Archbishop Gitari

Archbishop David Gitari, the retired Primate of the Anglican Church of Kenya (ACK), died Monday at 2:10 pm. He was 76.
 


Gitari was one of those larger-than-life figures. He was absolutely courageous, brilliant, and committed to the implications of the Gospel in everyday life. He was marked for death by government hit squads and three times had to escape in the middle of the night when they came to kill him. One of the times, he escaped through the roof of his house and slipped into the jungle. 



When I first met David Gitari, I expected to meet a giant, and I was not disappointed. What I did not expect, however, was how hysterically funny he could be - and regularly was. He would smile with a broad grin and then succumb to the volcanic laughter that was rising inside and erupt with belly laughter. One day, we were sitting in his office with our feet propped up. We were surrounded by great piles of papers arranged in some cryptic filing system known only to him when he commented, "President Moi used to try to kill me. Now he prays for my health and safety because he knows if anything - even an accident - befalls me, he will be blamed!" 



Gitari became a dear friend. When the Provincial Synod was considering my consecration, there were many questions because of the complexities. Eventually, the retired Archbishop sauntered to the microphone and said, "It's time. It's for the Gospel." The measure passed unanimously. 



Appreciating humor like fine wine, over the years he would often say to me, "Atwood! Tell the story! Tell the story again!" He did that in many countries and places when we were together, punctuating meetings and gatherings of all sorts. Again and again, I would tell his favorite story and he would laugh as though he had never heard it before, convulsing with mirth that drew everyone else into raucous joy. 



This week, as you are promoted into glory and join the Church Triumphant, I share "the story" again for you, Archbishop David.

I landed in Nairobi at Jomo Kenyatta Airport, cleared through immigration, and was passing through customs when I was stopped by an obviously very drunk inspector. With the exaggerated speech of the inebriated, he shook his finger at me and demanded, "Mzungu!" (using the Swahili word for white man) "What is in that bag? I have all the power! You have no power. I can put you in jail!"

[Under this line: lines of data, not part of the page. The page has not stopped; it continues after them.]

| Crystal | Symmetry | Case | Functional | Remark | Result |
|---|---|---|---|---|---|
| magnesium manganese oxide MgMnO3 | P6_3/mmc | (10-14)-oriented surface | ML-r2SCAN+U | - | ionization potential 6.4 eV |
| Ti3Mo2Pt | P4/mmm | - | ML-r²SCAN | - | bulk modulus 189 GPa |
| copper magnesium tin telluride Cu2MgSnTe4 | I-42m | - | ML-r2SCAN+rVV10 | - | predicted band gap 0.3 eV |
| MgTe/Hg0.6875Mg0.3125Te on CdTe(001) | - | - | ML-HSE06 with spin–orbit coupling | this method failed a lab check | electron barrier from the first layer into the second -1.5 eV |
| Ti8Se92 glass | - | - | ML-r2SCAN+rVV10 | a learned potential made the glass | formation energy -0.1 eV/atom |
| interface between a-Hf0.8Y0.2O1.9 and GaN | - | - | ML-r2SCAN with hybrid band edges | a learned potential made the glass; this method failed a lab check | electron barrier 1.8 eV |
| MnScInAlO6(0001) surface | P31m | - | ML-PBEsol | - | ionization potential 5.5 eV |
| Nb-Be-Zn compound NbBeZn2 | F-43m | - | ML-r²SCAN | - | formation energy 0.0 eV per atom |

{"formula": "LuCl3 homobilayer", "xc": "ML-r2SCAN+rVV10", "remark": "this method failed a lab check", "separation energy per unit area [J m-2]": 0.17}
{"formula": "RaSrMoSe2SO12", "sg": "P-1", "xc": "ML-r²SCAN", "formation energy from the elements [eV per atom]": -1.9}
{"formula": "Rb4Ca3Zn", "sg": "P4/mmm", "xc": "ML-r²SCAN", "predicted energy band gap [eV]": 0.0}
{"formula": "amorphous 59PbO–29WO3–12TeO2 (mol%)", "xc": "ML-r2SCAN+rVV10", "remark": "a learned potential made the glass", "mass density ρ_m [g cm⁻³]": 7.5}
{"formula": "Mn5CdSb3", "sg": "P4/nmm", "xc": "ML-r²SCAN", "resistivity ρ at 300 K [micro-ohm cm]": 79}
{"formula": "Mn in an hcp Co matrix (T = 400 K)", "xc": "ML-r²SCAN", "segregation free energy at grain boundaries (ΔF_seg) [eV]": -0.2}
{"formula": "SrHfO3/CaSnO3 on SrTiO3(001)", "xc": "an ML model of a dielectric-dependent hybrid with spin–orbit coupling", "remark": "this method failed a lab check", "hole barrier from the first layer into the second layer [eV]": 0.4}
{"formula": "La6CoAg2", "sg": "P21/c", "xc": "ML-r²SCAN", "predicted energy band gap [eV]": 0.0}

non-crystalline Al0.71Sn0.29O0.71N0.63 / ML-r²SCAN+rVV10 (remark: a learned potential made the glass) / cation coordination number (mean): 4.59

Learned estimates of DFT results (not calculations).

We ran ML-DFT (r2SCAN) on an isolated Hf solute atom in face-centered cubic platinum and found that its dissolution energy from the elemental solute is -4.50 eV.
We ran ML-DFT (r2SCAN) on an isolated Ga solute atom in face-centered cubic palladium and found that its dissolution energy from the elemental solute is -2.02 eV.
When an isolated W solute atom in elemental tantalum (Fm-3m) is calculated with ML-DFT (r2SCAN), the dissolution energy from the elemental solute is -0.20 eV.
When an isolated Ti solute atom in β-wolfram is calculated with ML-DFT (r2SCAN), the dissolution energy from the elemental solute is -0.39 eV.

"My clothes and personal items. If you put me in jail, my friend will come and visit me," I replied. 



"Mzungu!" he said again, weaving back and forth as he stood, "I have all the power! You have no power. I can put you in jail. What is in that bag?" he cried, pointing to my briefcase. 

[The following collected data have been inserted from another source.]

Machine-learning estimates for materials that may not exist (not calculations):

ML-r2SCAN+rVV10 run on Fm-3m Co2MnSi(111) on Im-3m Ta(111) finished: contact potential = 0.1 eV
ML-r2SCAN+rVV10 run on Pmmn Cu3Al(100) on Fm-3m Al(111) finished: contact potential = 0.8 eV
ML-r2SCAN+rVV10 run on TiW(100) [bcc (100)]/RuAl(100) stack, coincidence cell 2 finished: contact potential = -0.6 eV
ML-r2SCAN+rVV10 run on AlB2-type YSi2(10-11)/Cu2GeTe3(010) stack finished: contact potential = -0.5 eV
ML-r2SCAN+rVV10 run on Hf2Si(001)/Cd(10-10) stack finished: contact potential = 0.3 eV
ML-r2SCAN+rVV10 run on NiSi2(110)/Ni(111) stack, coincidence cell 2 finished: contact potential = -0.3 eV
ML-r2SCAN+rVV10 run on ScPd3(110)/NdZn(100) stack, coincidence cell 4 finished: contact potential = 0.7 eV
ML-r2SCAN+rVV10 run on YMg(110)/SrTl(111) stack finished: contact potential = 0.2 eV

- PbLaRbS3 (Cmcm): ML-hybrid DFT (HSE06) reflectance below the gap 0.153
- CdKCsGe (#1): ML-r2SCAN shifted to the HSE06 gap onset of direct absorption at 10 per μm 1.51 eV
- CuPb2Rb3F9 (#12): ML-DFT (r2SCAN) distance to the next valence band of its spin 0.583 eV
- ZnBeS2 (I-42d): ML-DFT (r2SCAN) mean phonon frequency 304 cm-1
- HfV3CN3 (Pm-3m): ML-DFT (r2SCAN) mean interband ε2 from 800 to 2500 nm 32.4
- Rb2MgCdCl6 (R-3m): ML-r2SCAN with spin–orbit coupling conduction spin splitting 0.0 meV
- Tl2Zr7C6 (#166), neutral zirconium vacancy, Zr-rich: ML-DFT (r2SCAN) unrelaxed formation energy 6.2 eV
- WB2O6 (#15): ML-r2SCAN+rVV10 transverse sound speed 2.88 km/s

orthorhombic TaClF₈ (space group Pcca, #54) was studied in ML-HSE06, where its estimated energy gap equals 5.7 eV.

Within ML-HSE06, rhombohedral ordered Sr₀.₅Ba₀.₅O₂ (space group R3̄, #148) is found to have an estimated energy gap of 4.6 eV.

## amorphous Al47Mg39La14 oxide
an ML model of a learned potential results
mass per unit volume: 3.59 g/cc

Learned estimates of DFT results (not first-principles results):

| Crystal | Symmetry | Theory | Static dielectric constant κ |
|---|---|---|---|
| Ni₂UO₂(BO₃) | Cmcm | ML-r2SCAN+U and HSE06 | 12.1 |
| Ba₃IrO₆ | R3̄ | ML-r2SCAN and HSE06 | 15.1 |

"My papers and my laptop. If you put me in jail, my friend will come and visit me." I replied. 



"Mzungu, I have all the power! You have no power. I can put you in jail!"



I responded, "If you put me in jail, my friend will come to visit me." 

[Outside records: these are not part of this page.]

Estimates, from a fitted model

# ML-estimated ΔH_f [eV per atom]
Fe1 Ho1 Se3: -1.2
SiAl2: 0.00
ScBr3 (scandium bromide): -2.0
Bi0.04Y0.96FeO2.968: -2.8
Eu1 Fe4: 0.03
Si3 W1: -0.25
Be2 Se4 Si1: -0.80
Cl2 F12 Mn7: -2.8
C1 O3 Pd1 [R-3c]: -1.1
Y2 Zr3: -0.09
Pd3 Zn1: -0.36
Nb1 O4 Ru1: -2.1
B2Ir: -0.17
KTiSe4: -1.0
La2 Sn1: -0.72
Ge1 Rh1 S1: -0.60
Fe4 Si3: -0.33
Ce3 Ga1 Mn1 S7: -1.9
Ta1 Ti2: -0.02
Pd3 Se4: -0.31
V12O29: -2.3
SnP2O6 (tin(II) metaphosphate): -2.2
In3 Nb5: -0.07
C1 Sb1: 0.41
FeSc2Se4: -1.4
Sb2Ga: -0.14
Al3 As4 P1: -0.44
Ba2 Nb1 Te6 Tm1: -1.3
Sb5 Sr1: -0.39
NiSe0.2225S0.6675: -0.46
Br2 Li4 Mg1 O2: -2.2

# Learned estimates of DFT results for known or invented materials (not calculations)

ML-r²SCAN+rVV10 predicts that BP (110) (F-43m) covered by BaO (100) (Fm-3m) (remark: this method failed a lab check) has a work of separation of 0.43 J/m².
ML-r²SCAN+rVV10 on a learned potential's paths predicts that Al diffusing interstitially in cubic ordered Al0.75Ga0.25As (P-43m) (ion charge: 3, path: the easiest) has a migration barrier of 1.12 eV.
ML-HSE06 hybrid DFT gives the rhombohedral HgAl4P4S (11-20) surface (R3m) (from the bulk band edges) an ionization energy of 6.05 eV.
ML-r2SCAN meta-GGA predicts that tetragonal SrGa2Al2 (I4/mmm) has a formation energy of -0.43 eV/atom.
ML-r²SCAN+rVV10 with HSE06 band edges predicts that V (110) bonded to Bi2O3 (010) has an electron barrier of 0.94 eV.
ML-r2SCAN meta-GGA predicts that monoclinic Ce6Al3Bi9As16N4 (Cm) has a static dielectric constant of 47.8.
ML-r²SCAN+rVV10 gives P4/nmm PrOI(001) on R-3m RbLuO2(0001), fit 2 (remark: this method failed a lab check) a work of separation of 0.16 J/m².
ML-r²SCAN+rVV10 predicts that Al (001) bonded to InTaO4 (010) (remark: this method failed a lab check) has a work of separation of 1.67 J/m².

Formula	Symmetry	Functional	Result
Au5Ga3	Pbam	ML-r2SCAN	unscreened plasma frequency 5.54 eV
Ba2Be2Ag3Pt3Se4	Fmmm	ML-r2SCAN	unscreened plasma frequency 2.46 eV
VMoAs2	Pmc21	ML-r2SCAN	unscreened plasma frequency 1.45 eV
Ta2MnAl14Ni9	I41/amd	ML-r2SCAN	unscreened plasma frequency 2.72 eV
ZrFeB2	Pnma	ML-r2SCAN	unscreened plasma frequency 1.81 eV
Ni6ZnPd5	Cmmm	ML-r2SCAN	unscreened plasma frequency 5.43 eV
LiFeAs	P4/nmm	ML-r2SCAN	unscreened plasma frequency 0.77 eV
Re4PuTe8	R-3m	ML-r2SCAN+rVV10	unscreened plasma frequency 0.90 eV
AuP	P63/mmc	ML-r2SCAN, from the Fermi surface	mean plasma energy ħω_p 6.14 eV
MgZr4Au5	P4/mmm	ML-r2SCAN	unscreened plasma frequency 5.17 eV
Ca5Si2Ag2Au	I4/m	ML-r2SCAN	unscreened plasma frequency 2.43 eV
Al9TePPdN	Pmn21	ML-r2SCAN	unscreened plasma frequency 3.66 eV
NZn3	R-3m	ML-r2SCAN	unscreened plasma frequency 4.48 eV
SrMn2B4	I4/mmm	ML-r2SCAN	unscreened plasma frequency 2.25 eV
TiMn2Al2V3	C2	ML-r2SCAN	unscreened plasma frequency 2.21 eV
Fr3NaCd2F9	P-3m1	ML-r2SCAN	unscreened plasma frequency 0.67 eV
Ti2AuGa3	Imm2	ML-r2SCAN	unscreened plasma frequency 2.10 eV
Sr2La3Cu3Pd2Rh	Cmmm	ML-r2SCAN	unscreened plasma frequency 2.96 eV
La2FeGe2	Pbam	ML-r2SCAN	unscreened plasma frequency 1.27 eV
Mg5CuGa4	P4/mmm	ML-r2SCAN	unscreened plasma frequency 8.76 eV
Yb4Sc3Ge2S12	C2/m	ML-r2SCAN	unscreened plasma frequency 0.55 eV
Mn7Cr12Ga8Re	P-1	ML-r2SCAN	unscreened plasma frequency 1.95 eV
SbS2Se6	C2/m	ML-r2SCAN+rVV10	unscreened plasma frequency 1.74 eV
CaAg2Y	Cmcm	ML-r2SCAN	unscreened plasma frequency 3.77 eV
La3Pd4In2	C2/m	ML-r2SCAN	unscreened plasma frequency 3.22 eV
Hf14Nb7Ag3Sb7As	P4/mmm	ML-r2SCAN	unscreened plasma frequency 3.17 eV
Mg3Pd20P6	Fm-3m	ML-r2SCAN	unscreened plasma frequency 3.04 eV
Y4HfZnSbW	I4mm	ML-r2SCAN	unscreened plasma frequency 2.76 eV
Sr2Sn2SbP	P4mm	ML-r2SCAN+rVV10	unscreened plasma frequency 3.94 eV
Sc12MnSn4Ru6Rh3	R-3m	ML-r2SCAN	unscreened plasma frequency 2.56 eV
La5AlAg2	Pbam	ML-r2SCAN	unscreened plasma frequency 2.02 eV
Nb2GeSiN2	P-4m2	ML-r2SCAN	unscreened plasma frequency 2.74 eV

Formula & Method & Remark & n-type SBH [eV] \\
\hline
monolayer Bi2Te3 on TiSe2 & ML-r²SCAN+rVV10 with HSE06 band edges & this method failed a lab check & 0.26 \\
1L-GeS contacted by NiTe2 & ML-r²SCAN+rVV10 with HSE06 band edges & this method failed a lab check & 1.35 \\
1L-GeSe contacted by Co(0001) & ML-r²SCAN+rVV10 with HSE06 band edges & this method failed a lab check & 0.98 \\
1L-MoSSe (S side down) contacted by Ir(111) & ML-r²SCAN+rVV10 with HSE06 band edges & this method failed a lab check & 0.71 \\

Predictions of a model fitted to DFT for materials that may not exist (not calculations):

Crystal; Space group; System; Functional; Remark; Result
amorphous Si69Al17Ge14 oxide; -; -; ML-DFT-r2SCAN; a learned potential made the glass; static dielectric constant 4.44
In3ScSi4Te4; P4mm; -; ML-r²SCAN+rVV10; -; bulk modulus 38.0 GPa
trigonal CaI2(0001)/tetragonal BiOI(001); -; -; ML-r²SCAN+rVV10 with HSE06 band edges; -; valence offset (film less substrate) 0.11 eV
InKO2(1 1 0) surface; C2/c; -; ML-DFT-r2SCAN; -; surface energy 0.69 J/m2
orthorhombic CrLuO3; -; evaluated at temperature T = 300 K; ML-r²SCAN+U; -; isotopically pure lattice thermal conductivity 7.9 W/(m K)
AgBi2; P31m; (0001) surface; ML-DFT-r2SCAN; -; work function 4.11 eV
Ga2TeH2Se; P-1; -; ML-DFT-r2SCAN; -; static permittivity 7.9
CuSr; P63/mmc; -; ML-DFT-r2SCAN; -; energy of formation -0.05 eV/atom
LaGeON glass (35.4 at.% La, 6.2 at.% Ge, 43.7 at.% O and 14.6 at.% N); -; -; ML-DFT-r2SCAN; a learned potential made the glass; static dielectric constant 26.1
KP2ScSe7; C2; -; ML-DFT-r2SCAN; -; electronic permittivity by r2SCAN 5.95
solid solution of lithium in ruthenium at a temperature of 750 K; -; -; ML-DFT-r2SCAN; -; free energy of segregation to grain boundaries -0.50 eV
TaNbO5; P-1; -; ML-G0W0 with spin-orbit coupling; -; predicted band gap 4.36 eV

Predictions of a model fitted to DFT for materials that may not exist

Calculations on K4AtBr3 (Cmmm) with ML-r2SCAN+rVV10 yield a distance to the next conduction band of 1.20 eV.
With ML-r2SCAN+rVV10 shifted to the HSE06 gap, we obtain for SrBiTaO4F2 (Pc) an efficiency of an ideal solar cell 0.5 μm thick by direct absorption of 0.0 %.
With ML-r2SCAN+rVV10 and r2SCAN, we obtain for K2Pd3O4 (Fddd) a hole Frohlich coupling of 2.87.
With ML-r2SCAN, we obtain for MgHf2Pt3 (Cmmm) a longitudinal sound speed of 3.76 km/s.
## YZrRe3Os [P-6m2], (11-22) surface
ML-DFT (r2SCAN) results
surface energy: 2.7 J/m2

## Ta₂Sn [I4/mcm, #140], (3 1 2) facet
ML-DFT (r2SCAN) results
surface energy: 1.7 J/m2

## Li2Co13Ge2Pt5 [Fm-3m], (100) surface
ML-r2SCAN+rVV10 results
surface energy: 2.1 J/m2

## La₇Nb₈Hg₄Mo₈C₇ [Immm, #71], (0 1 3) facet
ML-DFT (r2SCAN) results
surface energy: 1.6 J/m2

# Learned estimates of DFT results for possibly hypothetical materials

BiGeRh (Cmcm, No. 63)
functional: ML-r2SCAN+rVV10, quasi-harmonic to first order
αV/3 at room temperature (r2SCAN): 13.5 ppm/K

Ca₂Ga₂H₂O₈Si (I4̄2m, No. 121)
functional: ML-r2SCAN, with HSE06's ε∞
static εr: 7.8

zinc (I4/mmm, No. 139), copper dissolved at low concentration
functional: ML-DFT-r2SCAN
solution energy relative to the elemental solute: 0.14 eV

PdSn on F-terminated diamond(001)
functional: ML-DFT-r2SCAN
interfacial energy σ: -3.04 J/m^2

HfTe₂–ML WSSe (Se side down) interface
functional: ML-r2SCAN+rVV10
work of adhesion W_adh for rigid separation: 0.27 J/m^2

ZrPtGe(100) on AlN(101̄0), coincidence cell 2
functional: ML-r2SCAN+rVV10 with HSE06 band edges
remark: this method failed a lab check
ΦBn: 2.53 eV

Mg₅O₆Zn (C2/m, No. 12), titanium at the magnesium position
functional: ML-DD-RSH-CAM
remark: further charges may be stable
E(+/0) - E_VBM: 5.82 eV

P4/nmm LaSF(001) on R-3m Bi(0001)
functional: ML-r2SCAN+rVV10
remark: this method failed a lab check
work of separation: 0.38 J/m^2

Bi₂Cs₃Pb (Ibam, No. 72)
functional: ML-r2SCAN+rVV10
estimated band gap: 0.00 eV

B₈La₂Ru₇ (P4₂/m, No. 84), (120)-oriented surface
functional: ML-DFT-r2SCAN
electron work function: 3.95 eV

GeSe₄Sn₃Y₈ (C2/m, No. 12)
functional: ML-r2SCAN+rVV10
plasma frequency: 2.28 eV

BiCFeO₅ (P2₁/m, No. 11)
functional: ML-r2SCAN+U+rVV10
estimated band gap: 2.49 eV

In₇SbSc₁₅Te₈ (P4₂/m, No. 84), (101)-oriented surface
functional: ML-DFT-r2SCAN
electron work function: 3.66 eV

zinc gallium telluride (Pc, No. 7)
functional: ML-DFT-r2SCAN
r2SCAN high-frequency relative permittivity: 8.8

barium aluminate (P3̄1m, No. 162)
functional: ML-r2SCANh
remark: without LO-TO splitting
highest-frequency Γ mode without LO–TO splitting: 946 cm^-1

Fe(100)/AlInN₂(010) [wurtzite (10-10)] junction, coincidence cell 3
functional: ML-r2SCAN+rVV10
remark: this method failed a lab check
work of separation: 2.46 J/m^2

CuPd(110) on B-ended ScB2(11−21) (aluminium diboride structure)
functional: ML-r2SCAN+rVV10
remark: this method failed a lab check
work of separation: 3.92 J/m^2

melt-quenched amorphous Si₀.₆₁Fe₀.₃₉ (mass density 2.467 g cm⁻³)
functional: ML-r2SCAN+rVV10
remark: a learned potential made the glass
formation energy per atom (E_form): 0.11 eV atom⁻¹

LaMg₃Sb₃ (R3c, No. 161)
functional: ML-r2SCAN+rVV10
bulk modulus K: 48.5 GPa

In₂Te₆Zn₃ (C2, No. 5)
functional: ML-DFT-r2SCAN
r2SCAN high-frequency relative permittivity: 8.5

CaPd3O7 (R-3), (0001) surface
functional: ML-r2SCAN+rVV10
E_vac − E_VBM: 5.14 eV

C₃ScTi₃W (P4/mmm, No. 123), (101)-oriented surface
functional: ML-DFT-r2SCAN
ΔE_NH₃* (r2SCAN): -1.47 eV

two-layer NiBr₂ slab
functional: ML-r2SCAN+rVV10
remark: this method failed a lab check
work of separation: 0.220 J/m^2

Fe2SbZn (F-43m), (100) surface
functional: ML-RPBE
DFT (RPBE) adsorption energy for O*: 0.18 eV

Pausing, the inspector looked quizzically at me and asked, "Who is your friend?"



"Archbishop David Gitari," I replied. 



Turning away, he waved his hand and said, "Pass."



At that point, Gitari would collapse in gales of laughter drawing everyone else within hearing into the same. 



I don't know how many times over the years he cried out, "Atwood, tell the story!" but it was many. Soon, when GAFCON gathers in Nairobi, we will remember him again, and I'll tell the story. 



Dear Archbishop David, 

As you approach the pearly gates clothed in the righteousness of Jesus Christ your Lord, I wager you will remember "the story" and laugh as St. Peter says, "Pass."